### WORK INSTRUCTIONS
Beneath this task is a listing; tally its lines that contain "antisite" and give only the total.

### DATASET SECTION
Relaxed structures: Si3N4

One point defect at a time was put into Si3N4: N vacancy; Si-on-N antisite; Si vacancy. The perfect cell has 28 atoms. Its lattice was held, and the atoms relaxed.

A neutral Si-on-N antisite in Si3N4 (I-43d), 28-atom cell, spin-polarized, relaxed in PBE (GPAW):
{"group": "R3", "cell": {"a": 9.204, "c": 11.272}, "sites": [["N", "3a", 0, 0, 0.0317], ["N", "3a", 0, 0, 0.5212], ["N", "3a", 0, 0, 0.7824], ["N", "9b", 0.0004, 0.466, 0.4876], ["N", "9b", 0.1396, 0.801, 0.0784], ["N", "9b", 0.1441, 0.7906, 0.5746], ["N", "9b", 0.1517, 0.3666, 0.3226], ["Si", "3a", 0, 0, 0.2634], ["Si", "9b", 0.136, 0.4198, 0.9596], ["Si", "9b", 0.1666, 0.708, 0.2062], ["Si", "9b", 0.1713, 0.7179, 0.7135], ["Si", "9b", 0.1805, 0.4614, 0.4579]]}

### WORKED SOLUTION
2